With its defense suffocating from start to finish, UConn did not need another field goal and won the lowest scoring game in which it has been involved since the NCAA championship game against Butler, won by UConn 53-41, three years ago. Not since a 46-40 win over Villanova in February 2002 has a Husky team won with so few points.

"We've got to make shots, we've got to rebound better," Ollie said. "But I like W's. However we get 'em, we get 'em."

The Huskies (23-6, 11-5 in the American Athletic Conference) figure to reappear in the national rankings with this win, and should feel better about their chances in the AAC Tournament. The Bearcats are 24-5, 13-3, having lost to Louisville and UConn in the last two games.

"We want to make sure we understand how good we can be," said Shabazz Napier, who led the Huskies with 18 points and 11 rebounds. "Now, I think guys understand when we miss shots, you've got to continue to play on both ends of the court. Basketball is about two sides of the court."
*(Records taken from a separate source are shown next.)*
Relaxed structures: Ga4Al3P6As

Biaxial strain was applied to Ga4Al3P6As in the (10-10) plane. Positive strain is tensile. Indices refer to the conventional cell of the ordered crystal (R3m). The atoms and the rest of the lattice relaxed, so that the only stress is the imposed one.

Ga4Al3P6As (R3m), -1% biaxial strain in the (10-10) plane, relaxed in r2SCAN (VASP):
{"group": "Cm", "cell": {"a": 6.763, "b": 3.842, "c": 22.066, "beta": 95.58}, "sites": [["Al", "2a", 0.1439, 0, 0.4299], ["Al", "2a", 0.2162, 0.5, 0.1458], ["Al", "2a", 0.4299, 0, 0.2879], ["As", "2a", 0.0351, 0, 0.1066], ["Ga", "2a", 0.071, 0.5, 0.7131], ["Ga", "2a", 0.2857, 0, 0.8545], ["Ga", "2a", 0.3575, 0.5, 0.5717], ["Ga", "2a", 0.4993, 0.5, 0.9959], ["P", "2a", 0.1064, 0.5, 0.8199], ["P", "2a", 0.1782, 0, 0.5368], ["P", "2a", 0.2504, 0.5, 0.253], ["P", "2a", 0.3201, 0, 0.9614], ["P", "2a", 0.3918, 0.5, 0.6785], ["P", "2a", 0.4644, 0, 0.3951]]}

Ga4Al3P6As (R3m), -1% biaxial strain in the (10-10) plane, relaxed in PBEsol (VASP):
{"group": "Cm", "cell": {"a": 6.757, "b": 3.837, "c": 22.04, "beta": 95.57}, "sites": [["Al", "2a", 0.1443, 0, 0.4303], ["Al", "2a", 0.2158, 0.5, 0.1458], ["Al", "2a", 0.43, 0, 0.2881], ["As", "2a", 0.0344, 0, 0.106], ["Ga", "2a", 0.0716, 0.5, 0.713], ["Ga", "2a", 0.2854, 0, 0.8542], ["Ga", "2a", 0.3582, 0.5, 0.572], ["Ga", "2a", 0.4988, 0.5, 0.9953], ["P", "2a", 0.1061, 0.5, 0.8198], ["P", "2a", 0.1788, 0, 0.5374], ["P", "2a", 0.2503, 0.5, 0.2531], ["P", "2a", 0.3195, 0, 0.961], ["P", "2a", 0.3923, 0.5, 0.6787], ["P", "2a", 0.4646, 0, 0.3954]]}

Ga4Al3P6As (R3m), -0.5% biaxial strain in the (10-10) plane, relaxed in r2SCAN (VASP):
{"group": "Cm", "cell": {"a": 6.742, "b": 3.862, "c": 22.181, "beta": 95.67}, "sites": [["Al", "2a", 0.1437, 0, 0.43], ["Al", "2a", 0.2158, 0.5, 0.1459], ["Al", "2a", 0.4297, 0, 0.288], ["As", "2a", 0.0353, 0, 0.1065], ["Ga", "2a", 0.0709, 0.5, 0.7132], ["Ga", "2a", 0.2851, 0, 0.8546], ["Ga", "2a", 0.3575, 0.5, 0.5718], ["Ga", "2a", 0.4991, 0.5, 0.996], ["P", "2a", 0.1062, 0.5, 0.8198], ["P", "2a", 0.1786, 0, 0.5367], ["P", "2a", 0.2507, 0.5, 0.2528], ["P", "2a", 0.3203, 0, 0.9613], ["P", "2a", 0.3922, 0.5, 0.6784], ["P", "2a", 0.4648, 0, 0.395]]}

Ga4Al3P6As (R3m), -0.5% biaxial strain in the (10-10) plane, relaxed in PBEsol (VASP):
{"group": "Cm", "cell": {"a": 6.735, "b": 3.856, "c": 22.155, "beta": 95.67}, "sites": [["Al", "2a", 0.1439, 0, 0.4304], ["Al", "2a", 0.2156, 0.5, 0.1459], ["Al", "2a", 0.4297, 0, 0.2882], ["As", "2a", 0.0349, 0, 0.1059], ["Ga", "2a", 0.0712, 0.5, 0.7132], ["Ga", "2a", 0.2851, 0, 0.8543], ["Ga", "2a", 0.3578, 0.5, 0.5721], ["Ga", "2a", 0.4986, 0.5, 0.9954], ["P", "2a", 0.1063, 0.5, 0.8197], ["P", "2a", 0.1789, 0, 0.5373], ["P", "2a", 0.2507, 0.5, 0.2529], ["P", "2a", 0.3199, 0, 0.9609], ["P", "2a", 0.3925, 0.5, 0.6786], ["P", "2a", 0.4649, 0, 0.3953]]}

Ga4Al3P6As (R3m), +0.5% biaxial strain in the (10-10) plane, relaxed in r2SCAN (VASP):
{"group": "Cm", "cell": {"a": 6.703, "b": 3.901, "c": 22.412, "beta": 95.86}, "sites": [["Al", "2a", 0.0708, 0.5, 0.7119], ["Al", "2a", 0.2851, 0, 0.854], ["Al", "2a", 0.3567, 0.5, 0.5698], ["As", "2a", 0.4644, 0.5, 0.8937], ["Ga", "2a", 0.0024, 0, 0.0039], ["Ga", "2a", 0.1423, 0, 0.4279], ["Ga", "2a", 0.2153, 0.5, 0.1452], ["Ga", "2a", 0.4292, 0, 0.2867], ["P", "2a", 0.0345, 0.5, 0.6052], ["P", "2a", 0.1069, 0, 0.3217], ["P", "2a", 0.1801, 0.5, 0.0389], ["P", "2a", 0.2487, 0, 0.7474], ["P", "2a", 0.3203, 0.5, 0.4634], ["P", "2a", 0.3932, 0, 0.1804]]}

Ga4Al3P6As (R3m), +0.5% biaxial strain in the (10-10) plane, relaxed in PBEsol (VASP):
{"group": "Cm", "cell": {"a": 6.692, "b": 3.895, "c": 22.385, "beta": 95.87}, "sites": [["Al", "2a", 0.1432, 0, 0.4306], ["Al", "2a", 0.2151, 0.5, 0.146], ["Al", "2a", 0.4292, 0, 0.2883], ["As", "2a", 0.0358, 0, 0.1057], ["Ga", "2a", 0.0706, 0.5, 0.7134], ["Ga", "2a", 0.2846, 0, 0.8545], ["Ga", "2a", 0.357, 0.5, 0.5724], ["Ga", "2a", 0.4983, 0.5, 0.9955], ["P", "2a", 0.1068, 0.5, 0.8195], ["P", "2a", 0.1792, 0, 0.5372], ["P", "2a", 0.2514, 0.5, 0.2527], ["P", "2a", 0.3205, 0, 0.9607], ["P", "2a", 0.3929, 0.5, 0.6784], ["P", "2a", 0.4653, 0, 0.3951]]}

Ga4Al3P6As (R3m), +1% biaxial strain in the (10-10) plane, relaxed in r2SCAN (VASP):
{"group": "Cm", "cell": {"a": 6.684, "b": 3.92, "c": 22.527, "beta": 95.95}, "sites": [["Al", "2a", 0.0712, 0.5, 0.7118], ["Al", "2a", 0.2855, 0, 0.8539], ["Al", "2a", 0.357, 0.5, 0.5698], ["As", "2a", 0.4641, 0.5, 0.8937], ["Ga", "2a", 0.0026, 0, 0.0039], ["Ga", "2a", 0.1424, 0, 0.4278], ["Ga", "2a", 0.2155, 0.5, 0.1451], ["Ga", "2a", 0.4293, 0, 0.2866], ["P", "2a", 0.0344, 0.5, 0.6053], ["P", "2a", 0.1066, 0, 0.3218], ["P", "2a", 0.1799, 0.5, 0.039], ["P", "2a", 0.2486, 0, 0.7474], ["P", "2a", 0.32, 0.5, 0.4634], ["P", "2a", 0.3929, 0, 0.1804]]}

Ga4Al3P6As (R3m), +1% biaxial strain in the (10-10) plane, relaxed in PBEsol (VASP):
{"group": "Cm", "cell": {"a": 6.671, "b": 3.915, "c": 22.501, "beta": 95.96}, "sites": [["Al", "2a", 0.071, 0.5, 0.7116], ["Al", "2a", 0.2851, 0, 0.8539], ["Al", "2a", 0.3572, 0.5, 0.5693], ["As", "2a", 0.4637, 0.5, 0.8943], ["Ga", "2a", 0.0019, 0, 0.0044], ["Ga", "2a", 0.1433, 0, 0.4276], ["Ga", "2a", 0.2156, 0.5, 0.1454], ["Ga", "2a", 0.4297, 0, 0.2865], ["P", "2a", 0.0345, 0.5, 0.605], ["P", "2a", 0.1069, 0, 0.3216], ["P", "2a", 0.1791, 0.5, 0.0394], ["P", "2a", 0.2483, 0, 0.7474], ["P", "2a", 0.3207, 0.5, 0.4629], ["P", "2a", 0.3929, 0, 0.1805]]}

Ga4Al3P6As (R3m), +1% biaxial strain in the (10-10) plane, other dimensions held, relaxed in r2SCAN (VASP):
{"group": "Cm", "cell": {"a": 6.722, "b": 3.92, "c": 22.517, "beta": 95.71}, "sites": [["Al", "2a", 0.1432, 0, 0.4302], ["Al", "2a", 0.2147, 0.5, 0.146], ["Al", "2a", 0.4291, 0, 0.2881], ["As", "2a", 0.0359, 0, 0.1064], ["Ga", "2a", 0.0707, 0.5, 0.7133], ["Ga", "2a", 0.2846, 0, 0.8548], ["Ga", "2a", 0.3575, 0.5, 0.5721], ["Ga", "2a", 0.4974, 0.5, 0.9961], ["P", "2a", 0.1069, 0.5, 0.8196], ["P", "2a", 0.1797, 0, 0.5366], ["P", "2a", 0.2515, 0.5, 0.2526], ["P", "2a", 0.3199, 0, 0.9611], ["P", "2a", 0.3931, 0.5, 0.6782], ["P", "2a", 0.4657, 0, 0.3948]]}

Ga4Al3P6As (R3m), +1% biaxial strain in the (10-10) plane, other dimensions held, relaxed in PBEsol (VASP):
{"group": "Cm", "cell": {"a": 6.713, "b": 3.915, "c": 22.491, "beta": 95.71}, "sites": [["Al", "2a", 0.1431, 0, 0.4306], ["Al", "2a", 0.2148, 0.5, 0.146], ["Al", "2a", 0.4291, 0, 0.2883], ["As", "2a", 0.0359, 0, 0.1058], ["Ga", "2a", 0.0705, 0.5, 0.7134], ["Ga", "2a", 0.2844, 0, 0.8545], ["Ga", "2a", 0.3571, 0.5, 0.5724], ["Ga", "2a", 0.4979, 0.5, 0.9956], ["P", "2a", 0.1069, 0.5, 0.8195], ["P", "2a", 0.1795, 0, 0.5371], ["P", "2a", 0.2515, 0.5, 0.2527], ["P", "2a", 0.3205, 0, 0.9607], ["P", "2a", 0.3931, 0.5, 0.6784], ["P", "2a", 0.4656, 0, 0.395]]}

UConn shot 31.3 percent, making 15 of 48 from the floor, 3 of 14 three-point attempts. Even their free throw shooting, 18-for-25, was below par. But Cincinnati, 13-for-48 or 27.1 percent from the floor, 1-for-10 on threes in the second half and 13-for-21 from the line, could not do better, or as well.

"We were awful from pillar to post," Cincinnati coach Mick Cronin said. "We were bad. Our offense was bad, our passing — careless turnovers. We weren't connected."